Using the text on the amp re-build, answer these briefly:
1. Which amp did the writer build first?
2. Why did the writer change the title of the thread?
3. Where were the filter caps put back?

- [TEXT]
====================

EDIT : this message is only for the history of my recent "re-build". See the latest post for update since I always change the title according to the issues I'm encountering. Thank you.
EDIT : I changed the titled of this thread since someone answered my initial question. Unfortunately though, problems persist.
Some time ago (4 years), I managed to build my first amp. An Hoffman Ab763/6G16. Everything went fine for a while, then I started modifying things... then got some volume drop and couldn't find the solution.
I'm working a lot and haven't got much time to build and tweak amp. But recently, I had some time off. And I tried to heal this amp.
What I've done:
- Re-done the heater circuit (it was a mess...shielded with copper tubes).
- Re-done the ground scheme
- Change the filter caps (put them back in the dog house). It's a bit sketchy, but everything lands where it should. No shorts from + side to ground of any of the caps.

====================

- [INFORMATION PROVIDED]
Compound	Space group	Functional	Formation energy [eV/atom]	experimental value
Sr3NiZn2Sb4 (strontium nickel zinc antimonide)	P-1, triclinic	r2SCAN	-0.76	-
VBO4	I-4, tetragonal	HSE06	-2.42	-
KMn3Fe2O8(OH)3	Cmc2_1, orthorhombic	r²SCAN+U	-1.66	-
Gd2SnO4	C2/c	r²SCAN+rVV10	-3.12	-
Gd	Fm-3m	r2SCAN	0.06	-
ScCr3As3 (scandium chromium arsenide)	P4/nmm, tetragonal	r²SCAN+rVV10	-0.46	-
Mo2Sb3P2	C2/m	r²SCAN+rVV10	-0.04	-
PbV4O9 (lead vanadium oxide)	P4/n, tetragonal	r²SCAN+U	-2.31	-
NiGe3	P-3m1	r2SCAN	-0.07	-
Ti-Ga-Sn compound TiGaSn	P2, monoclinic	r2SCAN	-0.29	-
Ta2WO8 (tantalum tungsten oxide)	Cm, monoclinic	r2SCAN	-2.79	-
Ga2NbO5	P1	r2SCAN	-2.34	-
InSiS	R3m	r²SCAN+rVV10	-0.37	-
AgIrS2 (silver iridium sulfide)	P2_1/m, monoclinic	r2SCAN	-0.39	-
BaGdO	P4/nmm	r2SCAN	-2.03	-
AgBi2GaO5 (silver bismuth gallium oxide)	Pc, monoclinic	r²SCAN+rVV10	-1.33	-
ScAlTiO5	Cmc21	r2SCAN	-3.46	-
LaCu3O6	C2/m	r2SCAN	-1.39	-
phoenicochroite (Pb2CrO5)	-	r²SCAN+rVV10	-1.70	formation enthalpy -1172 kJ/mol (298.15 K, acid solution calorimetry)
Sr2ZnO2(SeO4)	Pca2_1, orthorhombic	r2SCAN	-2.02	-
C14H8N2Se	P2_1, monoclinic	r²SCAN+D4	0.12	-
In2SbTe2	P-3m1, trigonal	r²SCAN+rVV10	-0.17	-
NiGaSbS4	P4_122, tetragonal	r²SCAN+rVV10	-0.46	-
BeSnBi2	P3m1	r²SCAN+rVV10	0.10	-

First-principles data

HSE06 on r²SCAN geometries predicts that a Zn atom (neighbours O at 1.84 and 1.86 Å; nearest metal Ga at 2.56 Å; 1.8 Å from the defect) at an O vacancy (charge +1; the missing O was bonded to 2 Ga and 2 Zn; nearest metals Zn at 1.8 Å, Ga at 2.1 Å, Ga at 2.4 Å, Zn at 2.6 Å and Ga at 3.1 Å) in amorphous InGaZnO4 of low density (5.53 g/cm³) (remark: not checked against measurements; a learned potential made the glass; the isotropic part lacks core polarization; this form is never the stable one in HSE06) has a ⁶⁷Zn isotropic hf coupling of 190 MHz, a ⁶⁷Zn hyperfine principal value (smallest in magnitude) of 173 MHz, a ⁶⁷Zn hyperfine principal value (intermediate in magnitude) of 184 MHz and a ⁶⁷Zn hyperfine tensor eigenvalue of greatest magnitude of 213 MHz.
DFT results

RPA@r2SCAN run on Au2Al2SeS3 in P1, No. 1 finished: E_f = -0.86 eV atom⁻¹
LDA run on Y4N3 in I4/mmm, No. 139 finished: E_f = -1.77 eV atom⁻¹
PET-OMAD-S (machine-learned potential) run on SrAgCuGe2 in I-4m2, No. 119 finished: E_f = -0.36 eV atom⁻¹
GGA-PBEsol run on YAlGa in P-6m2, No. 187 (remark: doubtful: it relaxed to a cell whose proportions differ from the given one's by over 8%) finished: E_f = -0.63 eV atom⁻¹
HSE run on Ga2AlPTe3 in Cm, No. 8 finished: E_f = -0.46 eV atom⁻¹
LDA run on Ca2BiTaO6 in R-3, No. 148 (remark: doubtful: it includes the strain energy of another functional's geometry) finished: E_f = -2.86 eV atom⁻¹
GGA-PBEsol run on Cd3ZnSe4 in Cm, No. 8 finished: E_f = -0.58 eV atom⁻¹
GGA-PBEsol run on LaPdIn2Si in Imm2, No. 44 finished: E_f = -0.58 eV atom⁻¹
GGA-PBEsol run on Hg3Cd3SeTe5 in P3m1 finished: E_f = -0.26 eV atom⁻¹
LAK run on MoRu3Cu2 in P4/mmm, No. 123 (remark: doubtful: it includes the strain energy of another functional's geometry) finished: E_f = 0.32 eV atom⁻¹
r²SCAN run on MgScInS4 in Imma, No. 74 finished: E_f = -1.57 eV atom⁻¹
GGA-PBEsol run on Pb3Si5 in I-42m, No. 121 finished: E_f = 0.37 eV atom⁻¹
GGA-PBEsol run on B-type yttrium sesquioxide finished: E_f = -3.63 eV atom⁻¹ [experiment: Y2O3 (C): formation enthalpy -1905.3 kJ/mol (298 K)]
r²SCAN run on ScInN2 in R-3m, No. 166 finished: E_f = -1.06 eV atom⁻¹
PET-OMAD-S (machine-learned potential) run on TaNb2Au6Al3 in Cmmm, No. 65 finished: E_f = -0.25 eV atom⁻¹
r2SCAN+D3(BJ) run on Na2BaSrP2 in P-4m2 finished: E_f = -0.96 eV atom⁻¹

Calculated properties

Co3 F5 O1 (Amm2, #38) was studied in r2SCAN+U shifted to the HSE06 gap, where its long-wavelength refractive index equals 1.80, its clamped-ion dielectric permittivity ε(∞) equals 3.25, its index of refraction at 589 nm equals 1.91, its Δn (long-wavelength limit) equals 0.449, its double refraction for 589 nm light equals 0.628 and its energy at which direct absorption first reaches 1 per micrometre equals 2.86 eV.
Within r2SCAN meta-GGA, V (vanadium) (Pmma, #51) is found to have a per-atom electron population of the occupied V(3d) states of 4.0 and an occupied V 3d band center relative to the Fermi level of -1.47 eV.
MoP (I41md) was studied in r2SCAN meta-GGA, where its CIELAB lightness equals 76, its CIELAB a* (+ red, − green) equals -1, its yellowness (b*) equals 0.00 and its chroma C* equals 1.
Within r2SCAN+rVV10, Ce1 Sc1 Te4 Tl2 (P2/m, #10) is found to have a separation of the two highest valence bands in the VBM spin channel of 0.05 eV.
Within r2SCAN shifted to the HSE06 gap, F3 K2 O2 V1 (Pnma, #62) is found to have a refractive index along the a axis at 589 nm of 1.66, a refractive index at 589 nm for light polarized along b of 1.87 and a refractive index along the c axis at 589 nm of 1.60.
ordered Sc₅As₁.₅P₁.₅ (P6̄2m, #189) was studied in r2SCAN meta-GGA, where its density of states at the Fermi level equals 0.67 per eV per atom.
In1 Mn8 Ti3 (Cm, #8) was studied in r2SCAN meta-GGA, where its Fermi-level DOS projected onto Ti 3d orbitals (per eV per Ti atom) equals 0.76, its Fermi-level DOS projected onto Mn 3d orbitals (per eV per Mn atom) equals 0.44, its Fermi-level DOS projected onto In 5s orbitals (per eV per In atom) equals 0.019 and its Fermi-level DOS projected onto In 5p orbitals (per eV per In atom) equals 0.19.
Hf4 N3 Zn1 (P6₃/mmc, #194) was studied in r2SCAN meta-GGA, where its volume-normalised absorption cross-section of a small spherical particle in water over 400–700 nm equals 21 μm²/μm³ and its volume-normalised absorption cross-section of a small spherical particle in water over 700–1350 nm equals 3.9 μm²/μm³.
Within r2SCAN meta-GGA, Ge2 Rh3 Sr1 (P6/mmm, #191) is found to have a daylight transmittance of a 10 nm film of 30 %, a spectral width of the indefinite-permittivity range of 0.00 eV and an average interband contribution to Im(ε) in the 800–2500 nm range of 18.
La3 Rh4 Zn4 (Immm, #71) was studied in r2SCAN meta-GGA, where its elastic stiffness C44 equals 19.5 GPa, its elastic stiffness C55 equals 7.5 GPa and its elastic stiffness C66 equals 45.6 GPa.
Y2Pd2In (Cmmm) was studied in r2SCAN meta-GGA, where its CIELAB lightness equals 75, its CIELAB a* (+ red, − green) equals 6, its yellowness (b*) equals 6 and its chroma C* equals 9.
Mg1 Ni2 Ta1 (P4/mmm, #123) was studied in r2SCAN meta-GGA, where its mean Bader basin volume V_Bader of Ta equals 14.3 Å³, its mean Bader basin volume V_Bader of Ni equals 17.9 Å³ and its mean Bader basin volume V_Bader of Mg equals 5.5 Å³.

====================

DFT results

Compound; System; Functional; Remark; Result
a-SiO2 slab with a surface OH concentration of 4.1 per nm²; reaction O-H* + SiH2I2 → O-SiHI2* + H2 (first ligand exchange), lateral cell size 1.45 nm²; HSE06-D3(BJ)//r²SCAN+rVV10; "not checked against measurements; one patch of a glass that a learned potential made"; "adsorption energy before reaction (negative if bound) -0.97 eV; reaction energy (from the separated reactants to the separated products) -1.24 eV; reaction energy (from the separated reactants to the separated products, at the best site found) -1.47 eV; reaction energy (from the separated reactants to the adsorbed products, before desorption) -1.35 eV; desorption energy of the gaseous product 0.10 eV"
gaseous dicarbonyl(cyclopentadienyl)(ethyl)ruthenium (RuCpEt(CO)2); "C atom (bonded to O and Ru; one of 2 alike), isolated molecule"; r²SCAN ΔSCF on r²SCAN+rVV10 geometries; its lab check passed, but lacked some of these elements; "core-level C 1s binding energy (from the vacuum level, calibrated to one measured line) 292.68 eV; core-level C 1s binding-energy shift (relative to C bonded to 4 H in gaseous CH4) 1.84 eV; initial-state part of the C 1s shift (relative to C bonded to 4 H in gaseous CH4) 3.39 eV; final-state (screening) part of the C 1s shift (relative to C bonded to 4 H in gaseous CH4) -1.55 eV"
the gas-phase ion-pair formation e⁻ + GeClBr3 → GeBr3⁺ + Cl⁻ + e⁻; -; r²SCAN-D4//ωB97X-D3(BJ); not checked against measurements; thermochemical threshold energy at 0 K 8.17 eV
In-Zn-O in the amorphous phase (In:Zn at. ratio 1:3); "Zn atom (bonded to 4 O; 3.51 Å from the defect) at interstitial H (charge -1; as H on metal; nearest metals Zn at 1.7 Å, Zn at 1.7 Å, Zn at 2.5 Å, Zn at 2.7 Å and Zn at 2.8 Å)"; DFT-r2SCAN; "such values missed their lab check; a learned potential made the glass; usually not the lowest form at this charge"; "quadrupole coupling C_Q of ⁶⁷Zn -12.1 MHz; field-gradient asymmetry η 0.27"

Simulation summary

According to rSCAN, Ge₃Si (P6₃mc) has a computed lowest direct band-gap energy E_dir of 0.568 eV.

====================

- [PROBLEM SOLUTION]
1. A Hoffman Ab763/6G16.
2. Someone had answered the writer's initial question.
3. In the dog house.